A few weeks ago we were facing the prospect of $100 oil by Christmas. Now it appears we might get there this week. As we wrestle with appropriate responses, it's important to remember that we didn't get into this pickle overnight. It has been coming on since at least 2003, when oil prices began the steady climb that has brought them to this level. On a deeper level, however, we've been headed for this juncture since 1991, the last year in which US oil production increased and our imports of crude oil and petroleum products fell. And just as it took more than a decade to reach this point, it's going to take longer to work our way out of it than anyone might wish.

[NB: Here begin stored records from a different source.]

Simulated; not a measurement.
{"formula": "Rb2TeSe2", "space_group": "Cmc2_1", "property": "band gap", "method": {"name": "HSE06, without phonons or spin–orbit coupling, but for the values that name the coupling", "program": "dft", "known_error": "In our tests on 150 semiconductors to which it gave 1 to 4 eV, HSE06 missed the measured gap by 0.3 eV on average, and was up to about 1 eV too narrow in ionic ones."}, "notes": ["HSE06's band edges were sought on its k-mesh, at points where the ground state's bands lie at or near their edges, and where its own levels pointed to a narrower gap. So a place that symmetry doesn't fix is usually taken from those bands, and is only rough.", "The change that spin–orbit coupling makes to the gap is from HSE06 made self-consistent with it.", "In our tests on 16 gaps under 4 eV, HSE06 with the coupling was 0.2 eV narrower than measured on average, and it can be 1 eV narrower in an ionic crystal.", "Coordinates of k are in the reciprocal axes of the conventional cell."], "structure": {"cell": {"a": 7.917, "b": 10.927, "c": 7.972}, "sites": [["Rb", "4a", 0, 0.0767, 0], ["Rb", "4a", 0, 0.3996, 0.2], ["Te", "4a", 0, 0.279, 0.6419], ["Se", "8b", 0.2544, 0.1609, 0.3386]], "relaxed_in": "r²SCAN+rVV10", "starting_structure": "a calculated one from the Materials Cloud three-dimensional crystals database, as copied in the data set Massive Atomic Diversity"}, "values": {"band_gap_eV": 1.47, "gap_type": "indirect", "valence_top_at": "near k = (0, 1, 0.25)", "conduction_bottom_at": "near k = (0, 0.53, 0)", "least_direct_gap_eV": 1.54, "least_direct_gap_at": "zone-boundary point k = (0, 1, 0)", "band_gap_with_spin_orbit_eV": 1.42, "least_direct_gap_with_spin_orbit_eV": 1.49}, "ground_state": {"method": "r²SCAN+rVV10", "program": "dft", "energy_above_hull_meV_per_atom": 0, "band_gap_eV": 1.03, "band_gap_with_spin_orbit_eV": 0.98, "magnetic_order": "none"}, "run_times": {"this_property": ["HSE06 single point with band energies, 2 runs (10 atoms): 61 s (3×3×3 k-mesh, bands at 3 k-points) and 62 s (48 k-points, bands at 6 k-points) on 16 vCPUs.", "HSE06+SOC single point with band energies (10 atoms, 3×3×3 k-mesh, bands at 3 k-points): 9.6 min on 32 vCPUs (Intel Xeon).", "Together these used 5.7 vCPU-hours."]}}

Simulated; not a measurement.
{"formula": "Ti4C3O", "space_group": "Cmmm", "property": "vacancy", "of": {"defect": "Ti vacancy", "site": ["Ti", "4g", 0.2623, 0, 0], "charge": 0}, "method": {"name": "r²SCAN supercell, relaxed in a fixed cell", "program": "dft", "known_error": "In 25 pure metals the vacancy's energy was 0.3 eV from the measured one on average and up to 1.1 eV off; no alloy or metallic compound was checked, and of magnetic compounds only two oxides, whose O vacancies were 0.3 and 0.9 eV too high."}, "notes": ["It is in a supercell of 96 atoms that repeats every 10.6 Å.", "In the compound the chemical potential of Ti is at most its element's, and wherever it is lower, the vacancy costs less by as much.", "An element's sites are numbered in the order in which the structure lists them."], "values": {"formation_energy_with_its_atom_put_in_its_element_eV": 4.86, "the_same_with_no_atom_moved_eV": 5.64, "element_as": "ω-Ti (space group P6/mmm, lower in r²SCAN than its usual form)", "change_of_net_moment_muB": 0.0}, "structure": {"cell": {"a": 6.119, "b": 8.616, "c": 3.04}, "sites": [["Ti", "4g", 0.2623, 0, 0], ["Ti", "4j", 0, 0.2527, 0.5], ["C", "2c", 0.5, 0, 0.5], ["C", "4e", 0.25, 0.25, 0], ["O", "2d", 0, 0, 0.5]], "relaxed_in": "r²SCAN", "starting_structure": "a calculated one from the Alexandria database"}, "ground_state": {"method": "r²SCAN", "program": "dft", "energy_above_hull_meV_per_atom": 6, "magnetic_order": "none"}, "notes_on_the_results": {"notes": ["Of the sites that DFT relaxed, the cheapest is Ti1.", "Relaxing moves the nearest atoms: 4 C by 0.08 Å outwards; 2 O by 0.12 Å outwards.", "A learned potential (PET-OMat) gave DFT its first guess, and found no other low minimum by pushing the atoms around this vacancy. A further site was relaxed only with that potential, which puts Ti2 higher, though it can misrank them."]}, "run_times": {"this_property": ["The learned potential PET-OMat, relaxations of a supercell with a vacancy (95 atoms, 2 defect positions): 47 s on 16 vCPUs (AMD EPYC).", "r²SCAN relaxation in a fixed cell, 2 runs (3×3×3 k-mesh): 74 s (95 atoms, 5 steps) and 74 s (96 atoms, 4 steps) on 16 vCPUs (Intel Xeon).", "r²SCAN single point, 5 runs: from 9 s (8 atoms, 2,304 k-points) to 5.9 min (95 atoms, 192 k-points) on 16 vCPUs (Intel Xeon), summing to 13 min.", "r²SCAN single point (8 atoms, 324 k-points): 9 s on 4 vCPUs (Intel Xeon).", "Together these used 4.3 vCPU-hours.", "Its runs, timed or not, include those on the perfect crystal, but not any shared ones behind its element's energy."]}}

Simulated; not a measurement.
{"formula": "Sc4Ni3C5", "space_group": "C2/m", "property": "Bader charges", "method": {"name": "r²SCAN, with Bader's analysis of the density", "program": "our DFT code", "known_error": "In our tests on over 100 crystals, our DFT code's and VASP's mean charges of an element differed by 0.01 e in the median, and by about 0.3 e at most, in perchlorates, where our DFT code's match a calculation with all the electrons."}, "notes": ["Sites are numbered by element in the order of the structure's list, and are given only where an element's atoms differ by 0.05 e or more.", "A Bader charge is not an oxidation state: in a salt it's usually smaller, and in an alloy it also counts how the atoms share the space.", "Our own script averages the atoms' charges, and gives any maximum of the density on a bond between two like atoms of a non-metal or metalloid to those atoms.", "Electrons between the atoms, as in an electride, count as an atom's unless the density has a maximum there."], "values": {"mean_charges_e": {"Sc": 1.67, "Ni": -0.22, "C": -1.2}, "charges_of_unlike_sites_e": {"Ni1": 0.01, "Ni2": -0.34, "C1": -1.36, "C2": -1.24, "C3": -1.09}, "mean_basin_volumes_Å3": {"Sc": 10.7, "Ni": 15.6, "C": 12.2}}, "structure": {"cell": {"a": 10.807, "b": 3.515, "c": 8.903, "beta": 117.12}, "sites": [["Sc", "4i", 0.107, 0, 0.4159], ["Sc", "4i", 0.2586, 0, 0.8238], ["Ni", "2a", 0, 0, 0], ["Ni", "4i", 0.4465, 0, 0.167], ["C", "2b", 0, 0.5, 0], ["C", "4i", 0.2914, 0, 0.3803], ["C", "4i", 0.3941, 0, 0.3334]], "relaxed_in": "r²SCAN", "starting_structure": "a calculated one from the Alexandria database"}, "ground_state": {"method": "r²SCAN", "program": "our DFT code", "energy_above_hull_meV_per_atom": 100, "magnetic_order": "none"}, "run_times": {"this_property": ["Our DFT code, r²SCAN single point with Bader charges (12 atoms, 600 k-points): 31 s on 16 vCPUs (Intel Xeon)."]}}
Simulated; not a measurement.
{"formula": "La3Mg3IrAu2", "space_group": "P-62m", "property": "Mössbauer parameters", "of": {"nucleus": "193Ir"}, "method": {"name": "r²SCAN", "program": "our DFT code", "known_error": "In our tests its isomer shifts missed 7 measured ones by 0.12 mm/s on average, of a range of 2.5, but none was in an alloy."}, "notes": ["The parameters are for atoms at rest. They are calculated with harder PAW data than usual. Velocities are for the γ ray of 73 keV. The splitting has the sign of eQVzz, for the ground level's tabulated quadrupole moment Q of +751 mb (Stone, IAEA, INDC(NDS)-0833, 2021).", "The isomer shift is against Ir metal, from the density at the nucleus by a straight line that is fitted to the measured shifts of 7 sites. So few sites make the known error itself unsure, and five of them are complex ions, which we calculated in salts of our own choice. We have compared this nucleus's splitting with measurement in only one oxide, where they agreed.", "Spin–orbit coupling is left out, which can move the gradients at and beside Ir and Au. In our tests it moved some heavy elements' by next to nothing, and Bi's in Bi₂Se₃ by over half.", "In our repeats, our DFT code's and VASP's largest splittings of this nucleus differed by over a quarter in 8 of 34 crystals."], "structure": {"cell": {"a": 7.632, "c": 4.383}, "sites": [["La", "3f", 0.3975, 0, 0], ["Mg", "3g", 0.7704, 0, 0.5], ["Ir", "1a", 0, 0, 0], ["Au", "2d", "1/3", "2/3", 0.5]], "relaxed_in": "r²SCAN", "starting_structure": "a calculated one from the Open Quantum Materials Database"}, "values": {"sites": {"Ir": {"isomer_shift_mm_per_s": 1.66}}}, "ground_state": {"method": "r²SCAN", "program": "our DFT code", "energy_above_hull_meV_per_atom": 26, "magnetic_order": "none"}, "notes_on_the_results": {"notes": ["By Löwdin's projections, Ir's d orbitals hold 8.45 electrons, and dxy + dx²−y² − (dxz + dyz)/2 − dz² is −0.12, with z along the axis of Vzz. These counts move charge from anions to cations, so they compare only between sites with like neighbours, and to about 0.03 electron. A positive imbalance makes Vzz more positive, but uneven p orbitals, which aren't counted, often outweigh it."]}, "run_times": {"this_property": ["Our DFT code, r²SCAN single point with electric field gradients (9 atoms, 2,299 k-points, 800 eV cutoff): 1.7 min on 16 vCPUs (AMD EPYC).", "Our DFT code, r²SCAN single point with electric field gradients (9 atoms, 1,215 k-points, 800 eV cutoff): 5.5 min on 4 vCPUs (Intel Xeon).", "Our DFT code, r²SCAN single point (9 atoms, 539 k-points): 66 s on 4 vCPUs (Intel Xeon).", "Together these used 53 vCPU-minutes."]}}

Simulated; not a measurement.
{"formula": "CoGa2Al", "space_group": "Cmcm", "property": "surface energy and work function", "of": {"face": "(0 0 1)", "termination": "Ga, with CoAl at 1.69 Å beneath it as cut"}, "method": {"name": "r²SCAN on a slab", "program": "dft", "known_error": "In our r²SCAN tests on four faces of Fe and Ni, work functions were 0.25 to 1.0 eV too low, and Fe's mean surface energy matched measurement; other magnets' are untested."}, "notes": ["The slab was started in the crystal's magnetic order, and no other was tried at the face.", "The surface stress is rough: in our test on one face of a metal, it went from 0.8 to 1.9 N/m with the mesh and the thickness.", "The moments are sizes, for each element's outermost atoms, however deep those lie. Each is within a sphere whose radius is about 0.4 of its atom's shortest bond, so a change in that bond at the face changes the value by that alone.", "The slab is bare and stoichiometric. A learned potential (PET-OMat) chose its cut and starting positions, from which r²SCAN relaxed it. A reconstruction may have been missed, and no other thickness was tried.", "The remaining notes are on the crystal's structure and ground state.", "r²SCAN puts the magnetic metals Cr, Fe and Co too low in energy beside many of their compounds, so one that has been made can seem unstable, most of all where that element is among its competing phases.", "r²SCAN can give a metal moments that are too large, or that the real one lacks, and can choose the wrong order."], "structure": {"cell": {"a": 3.064, "b": 9.016, "c": 8.043}, "sites": [["Co", "4c", 0, 0.235, 0.25], ["Ga", "8f", 0, 0.3619, 0.5395], ["Al", "4c", 0, 0.9522, 0.25]], "relaxed_in": "r²SCAN", "starting_structure": "a calculated one from the Alexandria database", "slab": {"atoms": 16, "thickness_A": 16.1, "surface_cell": {"a": 3.06, "b": 4.76, "gamma": 71.2}}}, "values": {"surface_energy_J_per_m2": 1.41, "work_function_eV": 4.14, "tensile_surface_stress_averaged_over_directions_N_per_m": 1.9, "outer_atoms_move_out_from_slab_middle_A": {"Ga": -0.06}, "moment_within_spheres_of_topmost_atoms_μB": {"Co": 0.75}, "their_moment_within_spheres_in_the_crystal_μB": {"Co": 0.65}}, "ground_state": {"method": "r²SCAN", "program": "dft", "energy_above_hull_meV_per_atom": 87, "magnetic_order": "antiferromagnetic"}, "notes_on_the_results": {"notes": ["The cut breaks 29.0 Ga–Al (2.90 Å), 21.7 Ga–Ga (2.57 to 2.61 Å) and 14.5 Co–Ga (2.59 Å) bonds per nm², for the two new faces together."]}, "run_times": {"this_property": ["The learned potential PET-OMat, first guess at the structure, which DFT may not use (8 atoms): 9 s on 4 vCPUs (AMD EPYC).", "The learned potential PET-OMat, screening and relaxations of candidate slabs, 3 runs (at most 96 atoms): from 29 s (1 face) to 4.5 min (13 faces) on 16 vCPUs (AMD EPYC), summing to 5.7 min.", "r²SCAN relaxation in a fixed cell (32 atoms, 40 k-points, spin-polarised, cell with vacuum, 6 steps): 8 s on one H100 GPU.", "r²SCAN relaxation in a fixed cell (16 atoms, 144 k-points, spin-polarised, cell with vacuum, 4 steps): 64 s on 16 vCPUs (AMD EPYC).", "r²SCAN relaxation in a fixed cell (24 atoms, 60 k-points, spin-polarised, cell with vacuum, 6 steps): 5.9 min on 4 vCPUs (Intel Xeon 6975P-C).", "r²SCAN single point (32 atoms, 84 k-points, spin-polarised, cell with vacuum): 7 s on one H100 GPU.", "r²SCAN single point, 5 runs (spin-polarised): from 2.9 min (8 atoms, 2,916 k-points) to 11 min (24 atoms, 126 k-points, cell with vacuum) on 4 vCPUs (Intel Xeon), summing to 31 min.", "Together these used 4.2 vCPU-hours and 15 s of an H100.", "These runs were for 3 cuts of its faces together."]}}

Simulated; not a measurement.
{"formula": "ScMnAl5", "space_group": "P4/mmm", "property": "plasma frequency and Fermi velocity", "method": {"name": "r²SCAN", "program": "The DFT code and BoltzTraP2 26.3.1", "known_error": "In our tests on 28 metals, its plasma frequencies missed the measured ones by 13% in the median and were mostly too high, most of all in the magnets Fe and FeSn, at 1.7 and 2.6 times the measured."}, "notes": ["BoltzTraP2 interpolated the bands from 224 irreducible k-points. The sums over the Fermi surface are at 300 K, without spin–orbit coupling. The plasma frequency is Drude's, unscreened. All electrons are taken to have one mean free path λ, which isn't calculated. Correlations that make electrons heavier are left out.", "These are the figures of the magnetic order that is given, and can change much with that order.", "The remaining notes are on the crystal's structure and ground state.", "r²SCAN can give a metal moments that are too large, or that the real one lacks, and can choose the wrong order."], "caution": "The crystal's structure or ground state is in some doubt; see the notes after the results.", "values": {"plasma_frequency_eV": 3.43, "rms_fermi_velocity_1e5_m_per_s": 4.31, "resistivity_times_mean_free_path_1e-16_ohm_m2": 19.4, "lowest_plasma_frequency_eV": 3.23, "highest_plasma_frequency_eV": 3.82, "resistivity_times_mean_free_path_along_best_axis_1e-16_ohm_m2": 15.8, "resistivity_times_mean_free_path_along_worst_axis_1e-16_ohm_m2": 21.9}, "structure": {"cell": {"a": 4.209, "c": 6.683}, "sites": [["Sc", "1a", 0, 0, 0], ["Mn", "1b", 0, 0, 0.5], ["Al", "1c", 0.5, 0.5, 0], ["Al", "4i", 0, 0.5, 0.2989]], "relaxed_in": "r²SCAN", "starting_structure": "a calculated one from the Alexandria database"}, "ground_state": {"method": "r²SCAN", "program": "dft", "energy_above_hull_meV_per_atom": 64, "magnetic_order": "antiferromagnetic"}, "notes_on_the_results": {"notes": ["The plasma frequency is 3.23 eV in the ab plane and 3.82 along c, with a root mean square of 3.43. On their own k-mesh, these sums have 0.41 states per eV and atom at the Fermi level.", "The resistivity times λ is 21.9 × 10⁻¹⁶ Ω m² in the ab plane and 15.8 along c, with a harmonic mean of 19.4.", "The remaining notes are on the crystal's structure and ground state.", "Against the structure on which the magnetic orders were first compared, the lowest one's relaxation strains the crystal by up to 1.1%."]}, "run_times": {"this_property": ["r²SCAN single point with band energies, 5 runs (14 atoms, 360 k-points, spin-polarised): from 9 s (bands at 45 k-points) to 27 s (bands at 320 k-points) on 16 vCPUs (AMD EPYC), summing to 91 s.", "BoltzTraP2, band interpolation and Boltzmann transport, 3 runs (14 atoms): from 4 s (16 bands, 100 irreducible k-points) to 5 s (14 bands, 45 irreducible k-points) on 4 vCPUs, summing to 13 s.", "Together these used 25 vCPU-minutes."]}}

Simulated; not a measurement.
{"formula": "Li2Se", "space_group": "Fm-3m", "property": "relaxed structure and ground state", "method": {"name": "SCAN", "program": "VASP 6.6.1", "in_general": "The crystal is relaxed with density functional theory in VASP, a plane-wave PAW code, using SCAN, a meta-GGA functional, with spin. DFT starts from a learned potential's guess (PET-MAD or PET-OMat) where that lies near the starting structure, and from the starting structure too where the guess goes far. A few collinear magnetic orders are tried wherever a moment survives, and the relaxation keeps the starting symmetry unless such an order lowers it. All this is at 0 K, for perfectly ordered crystals, without zero-point energy, spin–orbit coupling, a Hubbard U or long-range dispersion forces. VASP gives the energies, forces and stresses, and our own optimiser moves the atoms and the cell, with the stress corrected for the finite cutoff."}, "structure": {"cell": {"a": 5.964}, "sites": [["Li", "8c", 0.25, 0.25, 0.25], ["Se", "4a", 0, 0, 0]], "relaxed_in": "SCAN", "starting_structure": "a measured one from the Crystallography Open Database", "before_relaxation": {"space_group": "Fm-3m", "cell": {"a": 6.005}, "sites": [["Li", "8c", 0.25, 0.25, 0.25], ["Se", "4a", 0, 0, 0]]}}, "values": {"volume_Å3_per_atom": 17.68, "density_g_per_cm3": 2.91, "formation_energy_eV_per_atom": -1.422, "band_gap_eV": 3.46, "least_direct_gap_eV": 4.11, "magnetic_order": "none"}, "measured": ["Measured at an unlisted temperature: a = 6.005 Å (Zintl et al., Zeitschrift für Elektrochemie und angewandte physikalische Chemie 40, 588, 1934; COD 1011373). Cells that old were often given in kX units, and so may be 0.2% too short. The relaxed volume is 2.0% smaller."], "notes_on_the_results": {"notes": ["Relaxed Li₂Se: space group Fm-3m, 3 atoms in the primitive cell, 17.68 Å³ per atom, 2.91 g/cm³", "Neighbours: Li has 4 Se at 2.58 Å [LiSe₄ tetrahedron]. Se has 8 Li at 2.58 Å [SeLi₈ cube]. The shortest Li–Li distance is 2.98 Å.", "Formation energy: −1.422 eV per atom, from bcc Li (space group Im-3m) and trigonal Se (space group P3_121).", "Magnetism: no moments survive from a start with parallel spins.", "Band gap (SCAN): 3.46 eV, indirect, from Γ to X. The least direct gap is 4.11 eV, at Γ."]}, "run_times": {"this_calculation": ["VASP, SCAN single point, 2 runs (3 atoms): 19 s (5×5×5 k-mesh, spin-polarised, light settings) and 28 s (7×7×7 k-mesh) on 4 vCPUs (AMD EPYC).", "The learned potential PET-OMat, finite-difference Hessian to precondition DFT's relaxation (3 atoms): 13 s on 4 vCPUs (AMD EPYC).", "VASP, SCAN relaxation (3 atoms, 5×5×5 k-mesh, 3 steps): 51 s on 4 vCPUs (AMD EPYC).", "VASP, SCAN single point with band energies (3 atoms, 6×6×6 k-mesh, bands at 52 k-points): 57 s on 4 vCPUs (AMD EPYC).", "Together these used 11 vCPU-minutes."]}}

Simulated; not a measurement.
{"formula": "K2MoO4", "space_group": "C2/m", "property": "elastic stiffness", "method": {"name": "r²SCAN, from the stresses under strains of about 1% with the atoms relaxed, at 0 K", "program": "dft", "known_error": "In our tests of r²SCAN on semiconductors and insulators without moments, the bulk modulus was typically 6% from the measured one (167 crystals), and the shear modulus 4%, mostly too high (57)."}, "notes": ["The constants are the independent ones, in Voigt's notation, with x along a and y in the plane of a and b.", "The first three moduli are a polycrystal's, as Hill's means of Reuss's and Voigt's bounds, and they give the sound speeds and the Debye temperature. The hydrostatic bulk modulus is a single crystal's, in the limit of zero pressure. The minimum conductivity is Cahill's estimate of what vibrations alone would carry in the same solid fully disordered, at high temperature, and isn't the crystal's.", "An elastically stable crystal can still have unstable vibrations.", "The remaining notes are on the crystal's structure and ground state.", "In a wide-gap oxide of Ti, V, Nb, Ta, Mo or W, the gap in r²SCAN is typically 0 to 15% below the measured edge of absorption, by our tests."], "caution": "Some of these results are doubtful; see the notes after them.", "structure": {"cell": {"a": 12.344, "b": 6.052, "c": 7.513, "beta": 115.57}, "sites": [["K", "4i", 0.01, 0, 0.2352], ["K", "4i", 0.3443, 0, 0.2521], ["Mo", "4i", 0.3246, 0, 0.7751], ["O", "4i", 0.1682, 0, 0.6188], ["O", "4i", 0.4122, 0, 0.6405], ["O", "8j", 0.1422, 0.2616, 0.0746]], "relaxed_in": "r²SCAN", "starting_structure": "a measured one from the Crystallography Open Database"}, "values": {"bulk_modulus_GPa": 32.7, "shear_modulus_GPa": 10.7, "young_modulus_GPa": 28.9, "poisson_ratio": 0.35, "elastically_stable": true, "elastic_constants_GPa": {"C11": 63.0, "C12": 20.6, "C13": 21.1, "C22": 50.8, "C23": 14.4, "C33": 75.4, "C44": 4.6, "C55": 8.7, "C66": 6.6, "C15": 1.3, "C25": 2.9, "C35": 2.9, "C46": 0.8}, "density_g_per_cm3": 3.12, "hydrostatic_bulk_modulus_GPa": 31.9, "bulk_modulus_bounds_GPa": [31.9, 33.5], "shear_modulus_bounds_GPa": [8.5, 12.9], "universal_anisotropy_index": 2.6, "bulk_over_shear_modulus": 3.06, "young_moduli_along_x_y_z_GPa": [51.4, 42.7, 66.6], "linear_compressibilities_along_x_y_z_per_TPa": [8.53, 14.3, 8.48], "longitudinal_sound_speed_km_per_s": 3.88, "transverse_sound_speed_km_per_s": 1.85, "mean_sound_speed_km_per_s": 2.08, "debye_temperature_K": 236, "minimum_lattice_thermal_conductivity_W_per_m_K": 0.61}, "measured": ["Measured: density 3.105 g/cm³ (monoclinic, X-ray powder diffraction)."], "ground_state": {"method": "r²SCAN", "program": "dft", "energy_above_hull_meV_per_atom": 0, "magnetic_order": "none"}, "notes_on_the_results": {"notes": ["The crystal is so anisotropic that its polycrystal's shear modulus, and what follows from that, is only a rough guide."]}, "run_times": {"this_property": ["r²SCAN relaxation in a fixed cell for the elastic constants, 9 runs (14 atoms, 72 k-points): from 9 s (4 steps) to 21 s (5 steps) on 16 vCPUs (AMD EPYC), summing to 2.1 min."]}}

The graph below shows how US demand for liquid fuels has been met, going back to 1975. The steady decline of US oil production since the mid-1980s is clearly visible, as is the steady rise in demand and the resulting growth of imports, which increased in every year from 1992 to 2005, dipping slightly in 2006--though not because of any drop in the demand for refined products.
Data from US Department of Energy, Energy Information Agency website
The thin yellow slice between oil production and imports reflects the impact of biofuels on an energy-equivalent basis. It's mostly ethanol, and even at last year's record production of 4.86 billion gallons, it barely registers at this scale. Expanding the current ethanol mandate from 7.5 billion gallons per year in 2012 to 36 billion gallons, as the President and the Senate have proposed, would reduce our oil imports--at the expense of higher imports of natural gas--but won't close the enormous gap we've created over the last 15 years. Nor is it clear how much further corn ethanol output can expand in the near term, or when next-generation cellulosic ethanol will be available at a competitive cost.
I'm not suggesting this is purely a US problem. Oil trades in a global market, and the rapid economic expansion in Asia has been a big contributor to global demand growth. However, we are still by far the world's largest oil importer, taking more than Japan, China and Germany combined. Trends here have a disproportionate effect on the whole market, not least through the influence of US oil futures on the price of physical oil.
If we look at the next few years, the only strategy that could make a meaningful dent in the problem is conservation, and in that timeframe it wouldn't come from improvements in fuel efficiency, but from changes in our daily consumption patterns. And that's why this problem appears so intractable. The short-term elasticity, or price response, of petroleum products isn't just low because of structural limitations around commuting to work and taking the kids to their activities, but because even at $3.00/gallon the economic benefits we derive from motor fuels far exceed their cost. The trick will be finding ways to bring down petroleum consumption without destroying the economic value its use has created. Achieving that is going to require more efficient cars and more effective biofuels than what we have today, and neither of these will arrive in time to affect the price of oil in 2007 or 2008.